So i am in that mood that i need to just fucking vent.
So this post right here is NOT going to be very pleasing for you...
BUT.
Today was some fucking bullshit.
I dont think anyone has any right to completely flip the fuck out on someone for absolute no gosh damn reason!
You can take all that shit you said and shove it right up your fucking ass you prick.
I havent been this angry in the longest time.
If you say its not his fault, or my fault. then whos fucking fault is it? HIS.
I dont want to lose my bestfriend because of some fucking selfish asshole who doesnt give a flying fuck about anyone.
No im not going to fucking reply to what you said to me because youre so fucking low and full of BULLSHIT. Everything you fucking said what a damn lie.
YOU feel that way. So don't fucking say Everyone. YOU are the only one who feels that way.
And nobody gives two shits. I know that for a fact.
I've tried to get along with you for the sake of my friendship with my bestfriend. But no, you just can't fucking handle it.
Youre so gosh damn protective that if she doesn't give YOU the amount of fucking attention YOU want you throw a damn hissy fit! grow the fuck up! Pull your head out of your ass please! Dammit. I have neverrrr wanted to say i hate someone. ever. until NOW.
You fucking piece of shit! You gave me a right to attack you now. So here i am. Im fucking saying how i feel.
You're fucking selfish. A prick. Arrogant. Ignorant. Self-centered. Controlling. Jealous. so many more. I could go on for fucking ever. I see you as trash.

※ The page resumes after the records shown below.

Surrogate-model predictions for materials that may not exist (not first-principles results).

Compound; Space group; Case; Method; Remark; Result
P212121 GeF2(011) on F-43m CuBr(110); -; -; ML-r²SCAN+rVV10 with HSE06 band edges; -; hole barrier from the film into the substrate -1.94 eV
β-Al1.25In0.5Ga0.25O3–β-Al1.25In0.25Ga0.5O3 heterointerface, pseudomorphic on β-Al1.5Ga0.5O3(−201); -; -; an ML model of a dielectric-dependent hybrid + SOC; this method failed a lab check; electron barrier from the first layer into the second layer 0.24 eV
Mo2Co2Sr5O14; P1; -; ML-HSE06; -; predicted band gap 2.32 eV
Zr-terminated calcium zirconate (010)–gold(001) interface; -; -; ML-r²SCAN+rVV10 with HSE06 band edges; -; electron Schottky barrier 2.83 eV
RuO2 on AlN(0001); -; -; ML-r2SCAN; -; interfacial energy per unit area (γ_int) -3.66 J/m^2
PbSnGa10Am6O28; P2_1; -; ML-r2SCAN; -; effective hole mass 26.4 m0
Cd0.625Mg0.375S0.4375Se0.5625–indium phosphide heterointerface, pseudomorphic on InP(001); -; -; ML-HSE06 + SOC; this method failed a lab check; hole barrier from the first layer into the second layer -0.85 eV
VTa2Se4; C2/m; -; ML-r2SCAN; -; predicted band gap 0.00 eV
Ti22.9Nb7.8Bi1.6O67.7 glass; -; -; ML-r2SCAN; a learned potential made the glass; static relative permittivity 30.8
Sr3Ba3Te3S2O; P6_3mc; absolute temperature 300 K; ML-r²SCAN+rVV10; -; κL (isotopically pure) 1.69 W/(m K)
PZT 50/50 (110) [perovskite (100)]/Li2AgSb(100) junction; -; -; ML-r²SCAN+rVV10 with HSE06 band edges; -; hole barrier from the film into the substrate -3.72 eV
GaNaK2P2; Ibam; temperature: 300; ML-r²SCAN+rVV10; -; isotopically pure average lattice thermal conductivity at room temperature (r2SCAN, BTE) 2.63 W/(m K)
Sr3GeO; Imma; at 300 K; ML-r2SCAN; -; κL (isotopically pure) 2.06 W/(m K)
GaScCO(10-10); P6_3mc; -; ML-r²SCAN+rVV10; -; ionization potential (IP) 4.36 eV
CdC5ONH5Cl2; C2/c; -; ML-r²SCAN and r²SCAN+rVV10; -; εs 5.18
Pt2Lu4Na3RbO12; R3; -; ML-r2SCAN; -; ΔHf -2.40 eV/atom
TiHfMg2N4; Cc; -; ML-r2SCAN; -; effective hole mass 0.70 m0
WTiRa2O6; P-1; -; ML-r²SCAN+U; -; bulk modulus K 163 GPa
Ti6CuBi2; P-62m; Bi and Cu on each other's sites, charge: 0; ML-r2SCAN; -; site-exchange energy for two neighboring atoms 1.57 eV
NaZn(CO3)(OH); Pmn2_1; H monovacancy (V_H); ML-r²SCAN with HSE06 band edges; further charges may be stable; (0/−) CTL above the VBM 2.08 eV
Ra4CuAsS3; P-3m1; (0001) surface, from the bulk band edges; ML-HSE06; -; ionization potential (IP) 3.06 eV
AgSiTe2; P2_1; neutral Si monovacancy (V_Si), Si-rich conditions; ML-r²SCAN+rVV10; -; energy of formation 0.88 eV
La in Rh at 650 K; -; -; ML-r2SCAN; -; segregation free energy at grain boundaries (ΔF_seg) -1.80 eV
Cu3Co2Sc4; C2/m; -; ML-r2SCAN; -; ΔHf -0.17 eV/atom
glassy cobalt-tungsten-zirconium (66 at.% Co, 17 at.% W and 17 at.% Zr); -; -; ML-r2SCAN; "a learned potential made the glass; the modulus is about 15% above a fully relaxed glass's"; E 148 GPa
NaZr2N3; Cmcm; neutral N vacancy, N-rich; ML-r2SCAN; -; energy of formation 2.80 eV
AgMg(110) on ZrO2(001) (tetragonal zirconia structure); -; -; ML-r²SCAN+rVV10; this method failed a lab check; ideal work of separation (W_sep) 1.14 J/m^2
silicon-arsenic-antimony-tellurium glass (6 at.% Si, 18 at.% As, 23 at.% Sb and 53 at.% Te); -; -; ML-r²SCAN+D3; a learned potential made the glass; predicted bandgap without tail states 1.03 eV
C8H5LiO4; P2_1/c; -; ML-HSE06; -; predicted band gap 3.59 eV
PdBi2–single-layer MoSSe (Se side down) interface; -; -; ML-r²SCAN+rVV10 with HSE06 band edges; this method failed a lab check; electron Schottky barrier 0.51 eV
Fe2MgCs2SiO7; P-4; -; ML-HSE06; -; predicted band gap 4.38 eV
C19H17NS2; P2_1/c; -; ML-HSE06; -; predicted band gap 3.35 eV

She is my bestfriend, and if you don't like it oh fucking well!
I love her to death.
You dont fucking like ANYONE. you say IM the problem, when you alwaayysss have problems with anyone who's close to her. because youre fucking jealous!! You try to get rid of everyone who is close to her so you can have her to your fucking self. You selfish bastard.
IM not the reason you fight. IM not the problem. You have problems with EVERYONE. So fuck off. I can't fucking stand you. And this post isn't even close to how i feel about you right now.
I want her to know, (my bestfriend) that i apologize she's in the middle of this. It's not fair to her. I don't want to lose her, so i dealt with his shit. But he crossed the line tonight. I love her to death, and she's still my bestfriend. So he can keep trying to get rid of me. Im not fucking going anywhere.